Architecture
MoonLight Task Architecture & Synchronization
MoonLight uses a multi-core, multi-task architecture on ESP32 to achieve smooth LED effects while maintaining responsive UI and network connectivity. This document explains the task structure, synchronization mechanisms, and why this configuration is optimal.
Main Tasks
| Task | Core | Priority | Stack Size | Frequency | Purpose |
|---|---|---|---|---|---|
| WiFi/BT | 0 (PRO_CPU) | 23 | System | Event-driven | System networking stack |
| lwIP TCP/IP | 0 (PRO_CPU) | 18 | System | Event-driven | TCP/IP protocol processing |
| ESP32SvelteKit | 1 (APP_CPU) | 2 | System | 20ms | HTTP/WebSocket UI framework |
| Driver Task | 1 (APP_CPU) | 3 | 3-4KB | ~60 fps | Output data to LEDs via DMA/I2S/LCD/PARLIO |
| Effect Task | 0 (PRO_CPU) | 3 | 3-4KB | ~60 fps | Calculate LED colors and effects |
Effect Task (Core 0, Priority 3)
- Function: Pure computation - calculates pixel colors based on effect algorithms
- Operations: Reads/writes to
channelsarray, performs mathematical calculations - Tolerant to preemption: WiFi interruptions are acceptable as this is non-timing-critical and we have a double buffer
- Why Core 0: Can coexist with WiFi; uses idle CPU cycles when WiFi is not transmitting
Driver Task (Core 1, Priority 3)
- Function: Timing-critical hardware operations
- Operations: Sends pixel data to LEDs via DMA, I2S (ESP32), LCD (S3), or PARLIO (P4)
- Requires uninterrupted execution: DMA timing must be precise to avoid LED glitches
- Why Core 1: Isolated from WiFi interference; WiFi on Core 0 cannot preempt this task
ESP32SvelteKit Task (Core 1, Priority 2)

* EXERCISE AIM *
According to the page on MoonLight task architecture, which task has the purpose of calculating LED colors and effects?

* EXCERPTED DATA *
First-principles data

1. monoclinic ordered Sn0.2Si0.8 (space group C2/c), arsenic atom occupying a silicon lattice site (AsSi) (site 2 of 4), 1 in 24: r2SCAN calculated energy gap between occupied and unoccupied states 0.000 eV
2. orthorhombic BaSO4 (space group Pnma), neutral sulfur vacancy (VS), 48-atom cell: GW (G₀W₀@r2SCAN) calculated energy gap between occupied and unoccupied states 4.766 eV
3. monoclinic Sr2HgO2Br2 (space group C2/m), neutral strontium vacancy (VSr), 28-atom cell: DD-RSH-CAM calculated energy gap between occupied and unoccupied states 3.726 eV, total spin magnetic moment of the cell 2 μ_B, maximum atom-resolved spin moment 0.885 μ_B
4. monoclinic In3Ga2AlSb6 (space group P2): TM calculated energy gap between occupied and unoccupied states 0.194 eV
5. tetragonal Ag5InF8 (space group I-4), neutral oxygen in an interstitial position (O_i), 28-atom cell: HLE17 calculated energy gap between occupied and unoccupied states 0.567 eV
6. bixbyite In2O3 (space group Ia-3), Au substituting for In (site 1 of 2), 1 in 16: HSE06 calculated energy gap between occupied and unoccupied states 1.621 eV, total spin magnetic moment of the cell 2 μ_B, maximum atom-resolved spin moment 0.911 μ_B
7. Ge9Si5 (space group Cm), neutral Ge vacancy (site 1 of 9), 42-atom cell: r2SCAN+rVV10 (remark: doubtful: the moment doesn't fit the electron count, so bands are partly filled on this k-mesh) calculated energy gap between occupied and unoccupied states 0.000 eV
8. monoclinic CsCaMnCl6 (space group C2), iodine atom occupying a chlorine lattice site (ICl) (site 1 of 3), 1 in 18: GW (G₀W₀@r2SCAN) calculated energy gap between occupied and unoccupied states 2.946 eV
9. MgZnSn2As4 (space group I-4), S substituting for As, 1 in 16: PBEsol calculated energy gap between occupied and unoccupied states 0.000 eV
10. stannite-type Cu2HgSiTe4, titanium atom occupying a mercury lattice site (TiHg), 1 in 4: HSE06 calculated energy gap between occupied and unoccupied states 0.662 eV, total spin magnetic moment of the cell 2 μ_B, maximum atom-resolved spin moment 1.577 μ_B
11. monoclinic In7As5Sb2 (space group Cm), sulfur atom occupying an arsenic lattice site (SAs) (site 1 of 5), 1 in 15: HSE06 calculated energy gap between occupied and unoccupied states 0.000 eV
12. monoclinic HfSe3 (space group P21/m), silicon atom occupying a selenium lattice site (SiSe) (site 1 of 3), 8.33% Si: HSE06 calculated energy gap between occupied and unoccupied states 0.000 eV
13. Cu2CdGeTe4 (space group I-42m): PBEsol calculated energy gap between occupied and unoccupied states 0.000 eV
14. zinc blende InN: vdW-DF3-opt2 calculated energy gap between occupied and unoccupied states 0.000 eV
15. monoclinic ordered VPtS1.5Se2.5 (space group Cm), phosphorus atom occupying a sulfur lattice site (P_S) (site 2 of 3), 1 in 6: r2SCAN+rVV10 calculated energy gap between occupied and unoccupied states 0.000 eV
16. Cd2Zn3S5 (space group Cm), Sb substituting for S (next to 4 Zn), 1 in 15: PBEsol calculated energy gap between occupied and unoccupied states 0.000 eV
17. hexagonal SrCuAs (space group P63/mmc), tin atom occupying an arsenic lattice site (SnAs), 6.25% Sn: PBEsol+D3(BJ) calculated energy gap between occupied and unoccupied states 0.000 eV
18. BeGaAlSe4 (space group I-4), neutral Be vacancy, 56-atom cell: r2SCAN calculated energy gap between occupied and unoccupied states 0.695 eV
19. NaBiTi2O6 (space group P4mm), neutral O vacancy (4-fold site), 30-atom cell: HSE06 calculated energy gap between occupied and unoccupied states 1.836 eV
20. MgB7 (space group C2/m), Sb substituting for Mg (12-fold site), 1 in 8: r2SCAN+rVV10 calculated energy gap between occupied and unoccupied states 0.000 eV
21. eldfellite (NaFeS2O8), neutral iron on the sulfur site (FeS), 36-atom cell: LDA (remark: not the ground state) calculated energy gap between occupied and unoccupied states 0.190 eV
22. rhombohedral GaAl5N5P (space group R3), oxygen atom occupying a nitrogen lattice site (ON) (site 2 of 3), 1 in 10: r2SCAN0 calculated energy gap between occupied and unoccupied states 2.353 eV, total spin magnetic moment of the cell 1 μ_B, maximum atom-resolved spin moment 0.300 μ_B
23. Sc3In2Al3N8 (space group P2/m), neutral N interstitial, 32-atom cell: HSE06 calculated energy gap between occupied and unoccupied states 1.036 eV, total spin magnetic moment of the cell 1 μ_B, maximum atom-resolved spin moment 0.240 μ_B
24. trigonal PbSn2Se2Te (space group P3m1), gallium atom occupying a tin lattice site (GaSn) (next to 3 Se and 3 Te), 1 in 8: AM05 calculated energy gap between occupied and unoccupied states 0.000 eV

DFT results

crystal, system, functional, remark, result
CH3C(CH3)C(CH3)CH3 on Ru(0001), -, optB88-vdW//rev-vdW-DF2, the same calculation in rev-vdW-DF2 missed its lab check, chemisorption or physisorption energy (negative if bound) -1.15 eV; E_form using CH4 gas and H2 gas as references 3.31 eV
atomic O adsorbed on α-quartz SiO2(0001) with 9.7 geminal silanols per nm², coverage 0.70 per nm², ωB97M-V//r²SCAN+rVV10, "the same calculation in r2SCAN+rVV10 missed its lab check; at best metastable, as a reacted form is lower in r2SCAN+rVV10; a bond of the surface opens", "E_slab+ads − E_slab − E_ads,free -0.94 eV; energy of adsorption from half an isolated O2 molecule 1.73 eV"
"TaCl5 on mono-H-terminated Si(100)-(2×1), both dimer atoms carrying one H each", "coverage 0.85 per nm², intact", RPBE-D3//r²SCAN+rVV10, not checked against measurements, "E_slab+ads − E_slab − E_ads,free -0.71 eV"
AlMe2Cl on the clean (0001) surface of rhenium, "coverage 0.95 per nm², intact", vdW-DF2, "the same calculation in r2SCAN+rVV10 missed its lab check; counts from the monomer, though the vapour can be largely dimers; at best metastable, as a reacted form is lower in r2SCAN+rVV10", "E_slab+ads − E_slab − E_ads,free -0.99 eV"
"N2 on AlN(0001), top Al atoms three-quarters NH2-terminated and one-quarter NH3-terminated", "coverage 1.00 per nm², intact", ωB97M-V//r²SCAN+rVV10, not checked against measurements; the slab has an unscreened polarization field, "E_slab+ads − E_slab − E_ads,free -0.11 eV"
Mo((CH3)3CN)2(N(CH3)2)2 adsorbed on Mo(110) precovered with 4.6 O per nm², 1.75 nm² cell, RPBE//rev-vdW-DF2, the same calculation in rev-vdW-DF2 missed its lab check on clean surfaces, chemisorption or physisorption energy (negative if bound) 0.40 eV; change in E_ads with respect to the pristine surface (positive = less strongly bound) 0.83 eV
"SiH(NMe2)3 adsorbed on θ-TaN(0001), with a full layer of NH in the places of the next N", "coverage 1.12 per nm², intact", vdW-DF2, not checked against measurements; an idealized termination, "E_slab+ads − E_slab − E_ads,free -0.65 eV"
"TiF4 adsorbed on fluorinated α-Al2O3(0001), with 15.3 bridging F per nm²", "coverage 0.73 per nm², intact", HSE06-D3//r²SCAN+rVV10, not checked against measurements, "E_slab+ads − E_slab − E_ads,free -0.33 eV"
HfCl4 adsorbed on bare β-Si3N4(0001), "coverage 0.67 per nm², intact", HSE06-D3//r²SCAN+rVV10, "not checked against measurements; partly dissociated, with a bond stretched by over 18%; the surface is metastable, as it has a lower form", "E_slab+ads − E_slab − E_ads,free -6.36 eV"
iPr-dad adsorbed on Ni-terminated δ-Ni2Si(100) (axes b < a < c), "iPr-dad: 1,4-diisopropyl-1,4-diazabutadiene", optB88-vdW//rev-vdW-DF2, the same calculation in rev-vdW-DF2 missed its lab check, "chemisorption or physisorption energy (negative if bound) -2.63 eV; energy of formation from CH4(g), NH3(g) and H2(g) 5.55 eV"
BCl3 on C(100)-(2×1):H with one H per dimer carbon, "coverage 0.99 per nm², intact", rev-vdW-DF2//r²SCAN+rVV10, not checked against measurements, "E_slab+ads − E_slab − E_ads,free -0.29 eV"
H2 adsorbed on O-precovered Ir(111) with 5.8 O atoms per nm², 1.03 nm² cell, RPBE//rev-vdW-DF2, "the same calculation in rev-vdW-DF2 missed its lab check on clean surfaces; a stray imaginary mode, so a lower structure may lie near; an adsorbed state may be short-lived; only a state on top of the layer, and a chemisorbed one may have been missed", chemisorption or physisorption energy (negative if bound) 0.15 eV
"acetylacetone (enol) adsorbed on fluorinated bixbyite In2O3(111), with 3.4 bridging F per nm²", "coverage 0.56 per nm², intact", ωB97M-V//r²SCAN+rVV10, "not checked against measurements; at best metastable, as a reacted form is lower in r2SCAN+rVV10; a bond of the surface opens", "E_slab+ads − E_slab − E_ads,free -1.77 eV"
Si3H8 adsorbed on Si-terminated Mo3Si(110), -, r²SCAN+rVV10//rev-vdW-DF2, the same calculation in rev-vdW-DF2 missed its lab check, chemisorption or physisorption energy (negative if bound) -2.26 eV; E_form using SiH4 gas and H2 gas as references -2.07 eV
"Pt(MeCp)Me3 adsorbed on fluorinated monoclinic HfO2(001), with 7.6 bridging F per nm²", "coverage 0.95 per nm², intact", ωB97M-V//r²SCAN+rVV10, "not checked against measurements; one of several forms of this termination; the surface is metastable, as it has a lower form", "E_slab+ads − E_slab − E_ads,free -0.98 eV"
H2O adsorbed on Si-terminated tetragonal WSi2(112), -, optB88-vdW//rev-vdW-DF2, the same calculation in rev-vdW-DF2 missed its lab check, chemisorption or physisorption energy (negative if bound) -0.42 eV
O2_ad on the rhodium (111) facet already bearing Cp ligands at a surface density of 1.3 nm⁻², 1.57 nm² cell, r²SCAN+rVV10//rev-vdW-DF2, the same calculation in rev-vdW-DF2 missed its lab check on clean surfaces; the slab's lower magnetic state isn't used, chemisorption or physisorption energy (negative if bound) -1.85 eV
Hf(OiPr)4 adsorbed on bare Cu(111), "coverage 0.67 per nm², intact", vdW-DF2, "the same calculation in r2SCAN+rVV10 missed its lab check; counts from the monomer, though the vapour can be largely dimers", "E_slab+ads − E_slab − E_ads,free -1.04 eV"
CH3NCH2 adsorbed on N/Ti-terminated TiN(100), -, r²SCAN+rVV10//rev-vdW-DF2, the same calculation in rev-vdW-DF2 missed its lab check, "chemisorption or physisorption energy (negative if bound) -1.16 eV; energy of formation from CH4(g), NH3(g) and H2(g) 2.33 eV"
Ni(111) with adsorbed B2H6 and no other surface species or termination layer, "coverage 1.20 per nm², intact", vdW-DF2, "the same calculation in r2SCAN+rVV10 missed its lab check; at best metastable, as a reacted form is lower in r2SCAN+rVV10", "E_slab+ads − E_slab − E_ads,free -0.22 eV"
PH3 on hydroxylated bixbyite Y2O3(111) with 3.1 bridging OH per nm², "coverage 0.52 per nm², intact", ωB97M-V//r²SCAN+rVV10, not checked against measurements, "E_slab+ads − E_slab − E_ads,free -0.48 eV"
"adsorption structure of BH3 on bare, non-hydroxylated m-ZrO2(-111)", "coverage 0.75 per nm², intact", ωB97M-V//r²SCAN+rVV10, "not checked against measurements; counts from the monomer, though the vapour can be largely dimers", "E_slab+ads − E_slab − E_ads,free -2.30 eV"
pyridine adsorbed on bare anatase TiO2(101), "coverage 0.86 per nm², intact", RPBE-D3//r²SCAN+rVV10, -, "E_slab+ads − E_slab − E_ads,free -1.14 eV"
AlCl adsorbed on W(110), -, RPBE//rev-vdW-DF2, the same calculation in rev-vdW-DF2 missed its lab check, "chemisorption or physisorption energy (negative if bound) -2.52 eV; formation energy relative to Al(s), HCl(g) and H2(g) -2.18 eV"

* RESPONSE TO THIS EXERCISE *
The Effect Task.